Before in this column, I compared the court system to a sleeping giant when it comes to foreclosure cases, in that it is just slowly waking up to all the fraud and abuse by the banks in their push to take peoples’ homes away because it is profitable to do so. Finally trial courts are being admonished by higher courts to slow down the rush to order foreclosure, examine the bank’s paperwork, and judge the bank’s proof by the same standards which it would if you or I offered it. Mark and Susie’s story is dramatic evidence of this phenomenon.

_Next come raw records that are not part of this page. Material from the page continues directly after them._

With HSEsol, we obtain for the (110) facet of IK (Pm-3m) (d_slab = 15.4 Å) a calculated direct band gap of 3.928 eV. As measured, bulk IK (rocksalt, Fm-3m) has a band gap of 6.2 eV.
Calculations on the (10-10) facet of C₂NbSc (R-3m) (d_slab = 3.7 Å) with AM05 (remark: doubtful: the gap is so narrow that the bands may be crossed or inverted) yield a calculated direct band gap of 0.199 eV.
Calculations on LiNa₂O₆Rh₃ (C2/m) with r²SCAN0 yield a calculated direct band gap of 4.604 eV.
With HSE06@PBE, we obtain for CdS₂Zn (R3m) a calculated direct band gap of 2.213 eV.
Calculations on the (11-20) facet of Al₃InN₄ (P3m1) (d_slab = 8.0 Å) with HSE06@PBE yield a calculated direct band gap of 2.523 eV.
Calculations on the (100) facet of CuIn₂PS₂ (I-4m2) (d_slab = 8.0 Å) with HSE06 yield a calculated direct band gap of 0.901 eV.
With LDA, we obtain for a sheet of Ga4N3Cl3 (Cm) (1 layer) a calculated direct band gap of 2.096 eV.
With rVV10, we obtain for a two-dimensional crystal of In₂SSe (R3m) (4-layer) a calculated direct band gap of 0.533 eV.
With PBE, we obtain for the (11-20) facet of BaO₂Zr (R3m) (d_slab = 5.6 Å) (remark: doubtful: the gap is so narrow that the bands may be crossed or inverted) a calculated direct band gap of 0.275 eV.
Calculations on a two-dimensional crystal of PtSSe (C2/m) (1 monolayer) with LDA yield a calculated direct band gap of 1.626 eV.
With PBE0@PBE, we obtain for the (0001) facet of α-quartz GeO₂ (d_slab = 9.6 Å) a calculated direct band gap of 6.109 eV. Experimentally, bulk GeO2 (hexagonal, quartz type, P3121) has a band gap of 6.6 eV.
Calculations on the (110) facet of HfMgN₂ (I-42d) (d_slab = 6.9 Å) with optB88-vdW yield a calculated direct band gap of 1.196 eV.
With PBEsol, we obtain for the (11-20) facet of wurtzite InSb (d_slab = 9.2 Å) a calculated direct band gap of 1.069 eV. When bulk InSb (ZnS type, F-43m) is measured, the band gap is 0.17 eV (298 K).
Calculations on the (11-20) facet of CuPt-type As₂GaIn (d_slab = 8.4 Å) with PBE yield a calculated direct band gap of 0.943 eV. In experiments on Ga0.5In0.5As (alloy, F-43m), the band gap is 0.72 eV (polycrystal, 300 K, direct, n = 5e16 to 2.5e18 cm-3, photoconductivity).
Calculations on the (001) facet of B1 GaN (d_slab = 8.4 Å) with PBEsol yield a calculated direct band gap of 1.945 eV. When bulk GaN (wurtzite, P63mc) is measured, the band gap is 3.42 eV (300 K).
Calculations on alpha-GeSe (Pnma) with PBE0@PBE yield a calculated direct band gap of 2.075 eV. Measurements on GeSe (Pnma) find a smallest direct gap of 1.15 eV (single crystal, room-temperature absorption).
With PBE0@PBE, we obtain for GeO₄Sn (P-42₁m) a calculated direct band gap of 3.115 eV.
With HSEsol, we obtain for a sheet of 2H-SnS2 (P-3m1) (1 layer) a calculated direct band gap of 2.602 eV. Measurements on bulk SnS2 (CdI2 type (C6), P-3m1) find a smallest direct gap of 2.88 eV (direct transition, optical absorption).
With PBE, we obtain for the (11-20) facet of GaInO₄Zn (R3m) (d_slab = 5.0 Å) a calculated direct band gap of 1.167 eV. Experiment gives bulk GaInO4Zn (R-3m) a band gap of 3.5 eV (single crystal).
With LDA, we obtain for the (010) facet of B₄N₃P (Cm) (d_slab = 5.4 Å) a calculated direct band gap of 2.519 eV.
With HSE06, we obtain for the (001) facet of S₂Si (Pa-3) (d_slab = 11.4 Å) (remark: doubtful: the cells may differ in a second way, such as a distortion that only some of them made, so their differences needn't come from the stated change) a calculated direct band gap of 3.137 eV.
With LDA, we obtain for the (11-20) facet of CdGeN₂ (R3m) (d_slab = 8.4 Å) a calculated direct band gap of 0.335 eV.
With HSE03, we obtain for a two-dimensional crystal of BN (P-6m2) (1 monolayer) a calculated direct band gap of 5.805 eV. When BN (hexagonal (layered), P63/mmc) is measured, the smallest direct gap is 6.42 eV (film, 300 K, photocurrent excitation spectroscopy).
With MS2, we obtain for the (100) facet of Ag₃Cl₄Li (C2/m) (d_slab = 12.8 Å) a calculated direct band gap of 2.018 eV.
With LDA, we obtain for CsI₃ (Pnma) a calculated direct band gap of 1.879 eV. Measurements on it find a band gap of 1.79 eV (single crystal).
With HSE06@PBE, we obtain for the (110) facet of sphalerite-type CdSe (d_slab = 6.5 Å) a calculated direct band gap of 2.274 eV. In the lab, bulk CdSe (zincblende, F-43m) shows a band gap of 1.7 eV (300 K).
Calculations on ZrSn2S6 (C2/m) with r²SCAN+D3(BJ) yield a calculated direct band gap of 1.327 eV.
With HSE06@PBE, we obtain for the (0001) surface of α-quartz SiO2 (P3121) (9.2 Å film) a calculated direct band gap of 5.541 eV. When bulk SiO2 (P42/mnm) is measured, the optical gap is 8.75 eV (single crystal, 290 K, optical absorption threshold).
Calculations on LiIO3 (P63) with WC yield a calculated direct band gap of 3.079 eV.
Calculations on the (010) surface of AlB2N3 (Cm) (7.9 Å film) with HSE06@PBE yield a calculated direct band gap of 3.633 eV.
With PBE, we obtain for MgS (P6₃mc) a calculated direct band gap of 3.371 eV.
Calculations on the (100) surface of HfO2 (Pca21) (7.8 Å film) with HSE06@PBE yield a calculated direct band gap of 5.920 eV. Experimentally, bulk HfO2 (monoclinic, P21/c) has a smallest direct gap of 5.61 eV (powder, 300 K, diffuse reflectance).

Mark and Susie came to us several years ago, having just received a foreclosure complaint. Immediately, we questioned the validity of their paperwork. At the same time we reached out to the bank in an effort to have it work with us in good faith to allow Mark and Susie to save their home. Unfortunately, the bank refused to do so, insisting on pressing ahead with the foreclosure, even though Mark and Susie had the ability and willingness to pay on their loan. However, as we’ve seen all too often, (things are changing now, by the way), the bank doesn’t care about the homeowners’ good faith desire to save their home. This is because the bank is not the owner of the loan and therefore has nothing to lose, no matter how upside down the homeowner is. On the other hand, it has everything to gain since it has financial products, such as mortgage insurance and credit derivatives, which will pay off upon foreclosure.

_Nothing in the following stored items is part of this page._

Calculated properties

r²SCAN run on Mo1 Rh2 Ti3 (P4/mmm, #123), fixed Ti3MoCu2 cell finished: average nearest-neighbour interatomic distance = 2.659 Å, average Rh-site bond length (14 nearest neighbors) = 2.860 Å
r²SCAN run on Al4 Sr1 (I4/mmm, #139), fixed SrMg4 cell finished: average nearest-neighbour interatomic distance = 2.829 Å, average Al-site bond length (10 nearest neighbors) = 3.314 Å
r²SCAN run on Cd2 O1 Se1 (Pnma, #62), fixed Cd2OS cell finished: average nearest-neighbour interatomic distance = 2.260 Å, average Se-site bond length (5 nearest neighbors) = 2.712 Å
r²SCAN run on Al1 Hf1 Se1 (P4/nmm, #129), fixed HfGaSe cell finished: average nearest-neighbour interatomic distance = 2.689 Å, average Al-site bond length (4 nearest neighbors) = 2.585 Å
HSE06 run on Mg2Zn2SeTe3 (P-4m2), +1.5% shear strain between [100] and [001] finished: average nearest-neighbour interatomic distance = 2.653 Å, minimum first-shell distance around Te = 2.653 Å, largest Te–ligand distance in the first coordination shell = 2.775 Å
r²SCAN run on PtAg2Cu3 (P2/m), on the lattice of NiAg2Cu3 finished: average nearest-neighbour interatomic distance = 2.531 Å, average Pt-site bond length (12 nearest neighbors) = 2.676 Å
r2SCAN+D3(BJ) run on S2 Se4 Ti3 (P3m1, #156), +1% biaxial strain in (0001), no Poisson relaxation finished: average nearest-neighbour interatomic distance = 2.494 Å, minimum first-shell distance around Se = 2.543 Å, largest Se–ligand distance in the first coordination shell = 2.569 Å
PBEsol run on Ga1 H5 Sr1 (P21, #4), fixed BaGaH5 cell finished: average nearest-neighbour interatomic distance = 1.871 Å, average Sr-site bond length (11 nearest neighbors) = 2.707 Å
r²SCAN run on ordered Ba0.5Ca0.5FBr (P4mm, #99), fixed BaSrF2Br2 cell finished: average nearest-neighbour interatomic distance = 2.766 Å, average Ca-site bond length (4 nearest neighbors) = 2.449 Å
r²SCAN run on Cd1 Pb2 Sn1 Te4 (R3m, #160), ε = +2% along [0001], all other strain components zero finished: average nearest-neighbour interatomic distance = 3.116 Å, minimum first-shell distance around Pb = 3.175 Å, largest Pb–ligand distance in the first coordination shell = 3.388 Å
r²SCAN run on In2Al3As4Sb (Cm), on the lattice of In2Al3P4Sb finished: average nearest-neighbour interatomic distance = 2.446 Å, average As-site bond length (4 nearest neighbors) = 2.469 Å
r²SCAN run on N2 Nb1 Zr1 (Pmma, #51), fixed TaNbN2 cell finished: average nearest-neighbour interatomic distance = 2.208 Å, average Zr-site bond length (6 nearest neighbors) = 2.209 Å
r²SCAN run on Sr3In2SnGe (Imm2), on the lattice of Sr3Al2SnGe finished: average nearest-neighbour interatomic distance = 2.966 Å, average In-site bond length (3 nearest neighbors) = 2.699 Å
r²SCAN run on B2 Hf2 W1 (P4/mbm, #127), fixed Ta2WB2 cell finished: average nearest-neighbour interatomic distance = 2.205 Å, average Hf-site bond length (6 nearest neighbors) = 2.449 Å
r²SCAN run on Cu3 Ge2 Ir4 (P-3m1, #164), fixed Cu3Co4Ge2 cell finished: average nearest-neighbour interatomic distance = 2.379 Å, average Ir-site bond length (14 nearest neighbors) = 2.625 Å
r²SCAN run on Ba1 Mn1 O1 P2 Ti1 (Pmmm, #47), fixed BaTiMnAs2O cell finished: average nearest-neighbour interatomic distance = 2.446 Å, average P-site bond length (4 nearest neighbors) = 2.611 Å
r²SCAN run on Mo3 Pt1 (Pm-3n, #223), fixed Nb3Pt cell finished: average nearest-neighbour interatomic distance = 2.661 Å, average Mo-site bond length (14 nearest neighbors) = 3.003 Å
r2SCAN+D3(BJ) run on Hf1 S5 Se1 Ti2 (P3m1, #156), fixed HfZr2S5Se cell finished: average nearest-neighbour interatomic distance = 2.516 Å, average Ti-site bond length (6 nearest neighbors) = 2.510 Å
r²SCAN run on ordered TiCuIn0.5Ga0.5 (P-6m2, #187), fixed Ti2Pd2InGa cell finished: average nearest-neighbour interatomic distance = 2.630 Å, average Cu-site bond length (11 nearest neighbors) = 2.821 Å
r²SCAN run on Al1 Li2 Pd1 (F-43m, #216), fixed Li2AgAl cell finished: average nearest-neighbour interatomic distance = 2.716 Å, average Pd-site bond length (8 nearest neighbors) = 2.716 Å
r²SCAN run on HfPbGe2O8 (Pmmm), on the lattice of HfSnGe2O8 finished: average nearest-neighbour interatomic distance = 1.909 Å, average Pb-site bond length (6 nearest neighbors) = 2.095 Å
r²SCAN run on Al1 Mo1 Ni2 (P4/mmm, #123), shear strain of +4.5% between the [110] and [001] directions finished: average nearest-neighbour interatomic distance = 2.450 Å, minimum first-shell distance around Ni = 2.403 Å, largest Ni–ligand distance in the first coordination shell = 2.717 Å
r²SCAN run on Ag1 Al1 Au1 Y1 (F-43m, #216), fixed YAuAgIn cell finished: average nearest-neighbour interatomic distance = 3.006 Å, average Al-site bond length (8 nearest neighbors) = 3.006 Å
HSE06 run on Al1 Bi2 Cr1 O6 (R3, #146), fixed Bi2CrGaO6 cell finished: average nearest-neighbour interatomic distance = 1.994 Å, average Al-site bond length (6 nearest neighbors) = 1.953 Å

Simulation summary

magnesium cadmium oxide (Mg₂CdO₃) in Cc, no. 9; r²SCAN; elastic constant (C46) -21.3 GPa
C18H20Au2N8 in P-1; r2SCAN+rVV10; elastic constant (C24) 4.7 GPa; elastic constant (C25) -6.0 GPa; elastic constant (C26) -3.8 GPa; elastic constant (C34) 12.6 GPa; elastic constant (C35) -12.1 GPa; elastic constant (C36) -6.7 GPa
Ga2(SO4)(TeO3)(OH)2 in P21/m; r2SCAN+rVV10; elastic constant (C46) 1.5 GPa
rubidium hexafluoroplatinate(IV) (Rb₂PtF₆) in P3̄m1, no. 164; r²SCAN; elastic constant (C11) 56.0 GPa; elastic constant (C12) 21.1 GPa; elastic constant (C13) 18.6 GPa; elastic constant (C33) 40.8 GPa; elastic constant (C44) 13.9 GPa; elastic constant (C14) -3.0 GPa
Sm3FeGaS7 in P63; r²SCAN; elastic constant (C11) 105 GPa; elastic constant (C12) 42.7 GPa; elastic constant (C13) 48.3 GPa; elastic constant (C33) 93.5 GPa; elastic constant (C44) 35.5 GPa
gadolinium iridium indium oxide (Gd₁₆Ir₄In₄O) in F4̄3m, no. 216; r²SCAN; elastic constant (C11) 112 GPa; elastic constant (C12) 47.3 GPa; elastic constant (C44) 29.8 GPa
CaVMoO6 in Cc; r2SCAN+U; elastic constant (C11) 218 GPa; elastic constant (C12) 94.5 GPa; elastic constant (C13) 63.9 GPa; elastic constant (C22) 234 GPa; elastic constant (C23) 61.4 GPa; elastic constant (C33) 116 GPa
AsSe₂ in C2/m, no. 12; r2SCAN+rVV10; elastic constant (C46) -4.0 GPa
Ba₆Na₂O₁₅Si₄ in P2₁/c, no. 14; r²SCAN; elastic constant (C46) 3.7 GPa
Ho7Au2Te2 in C2/m; r²SCAN; elastic constant (C11) 122 GPa; elastic constant (C12) 43.9 GPa; elastic constant (C13) 40.7 GPa; elastic constant (C22) 99.4 GPa; elastic constant (C23) 45.0 GPa; elastic constant (C33) 111 GPa
titanium aluminum oxide (Ti₃AlO) in Cmcm, no. 63; r²SCAN; elastic constant (C44) 61.8 GPa; elastic constant (C55) 106 GPa; elastic constant (C66) 138 GPa
beta-antimony dioxide; r²SCAN; elastic constant (C46) -8.0 GPa
trirutile nickel(II) antimonate; r2SCAN+U; elastic constant (C11) 260 GPa; elastic constant (C12) 169 GPa; elastic constant (C13) 138 GPa; elastic constant (C33) 432 GPa; elastic constant (C44) 102 GPa; elastic constant (C66) 199 GPa
C₁₈H₁₂Dy₂O₁₄ in P1̄, no. 2; r2SCAN+rVV10; elastic constant (C44) 9.8 GPa; elastic constant (C55) 14.7 GPa; elastic constant (C66) 22.8 GPa; elastic constant (C14) 5.9 GPa; elastic constant (C15) -6.9 GPa; elastic constant (C16) -14.6 GPa
YIn2Sn in P4/mmm; r²SCAN; elastic constant (C11) 87.9 GPa; elastic constant (C12) 49.5 GPa; elastic constant (C13) 48.3 GPa; elastic constant (C33) 87.3 GPa; elastic constant (C44) 25.6 GPa; elastic constant (C66) 20.4 GPa
Sb₂Te in Cmcm, no. 63; r2SCAN+rVV10; elastic constant (C44) 5.9 GPa; elastic constant (C55) 9.7 GPa; elastic constant (C66) 10.2 GPa
potassium chromium arsenide (K₂Cr₃As₃) in Amm2, no. 38; r²SCAN; elastic constant (C11) 115 GPa; elastic constant (C12) 9.8 GPa; elastic constant (C13) 8.0 GPa; elastic constant (C22) 57.0 GPa; elastic constant (C23) 15.7 GPa; elastic constant (C33) 57.0 GPa
C₈H₉N₃O₂ in P1̄, no. 2; r2SCAN+rVV10; elastic constant (C11) 17.6 GPa; elastic constant (C12) 10.0 GPa; elastic constant (C13) 6.3 GPa; elastic constant (C22) 19.4 GPa; elastic constant (C23) 15.3 GPa; elastic constant (C33) 39.5 GPa
barium chromate(VI) (BaCrO₄) in P2₁/c, no. 14; r²SCAN; elastic constant (C46) -5.0 GPa
thallium actinium oxide (TlAcO₃) in P2₁/m, no. 11; r²SCAN; elastic constant (C46) -7.6 GPa
Ag₂InSSe₂ in Cc, no. 9; r2SCAN+rVV10; elastic constant (C46) -3.7 GPa
calcium tin oxide (CaSn₂O₄) in Imma, no. 74; r²SCAN; elastic constant (C11) 206 GPa; elastic constant (C12) 50.0 GPa; elastic constant (C13) 38.0 GPa; elastic constant (C22) 122 GPa; elastic constant (C23) 49.7 GPa; elastic constant (C33) 109 GPa
europium osmium boride (Eu₂Os₃B₅) in C2, no. 5; r²SCAN; elastic constant (C11) 263 GPa; elastic constant (C12) 73.8 GPa; elastic constant (C13) 106 GPa; elastic constant (C22) 364 GPa; elastic constant (C23) 110 GPa; elastic constant (C33) 329 GPa
La2ScZn in Imm2; r²SCAN; elastic constant (C11) 70.3 GPa; elastic constant (C12) 26.5 GPa; elastic constant (C13) 25.0 GPa; elastic constant (C22) 77.3 GPa; elastic constant (C23) 20.3 GPa; elastic constant (C33) 65.2 GPa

Enter the Ohio Supreme Court into the fray. Several months ago, it rendered a seminal decision which in essence held that the foreclosing bank must prove that it had the right to foreclose at the time it filed the foreclosure action. Based on that decision, the Supreme Court accepted Mark and Susie’s appeal from the trial court’s foreclosure judgment against them, a ruling which was affirmed by the Court of Appeals. In doing so, the Supreme Court reversed the ruling by the courts below, and sent the case back for further consideration.
What that means is that the courts are instructed to take a second look at the bank’s paperwork in Mark and Susie’s case. When they do so, we are confident that they will see the discrepancies they overlooked the first time around. That in turn means that there is little doubt we will see a whole new spirit of cooperation from the bank toward Mark and Susie. All of this comes from the “sleeping giant” awakening. Thank you Ohio Supreme Court!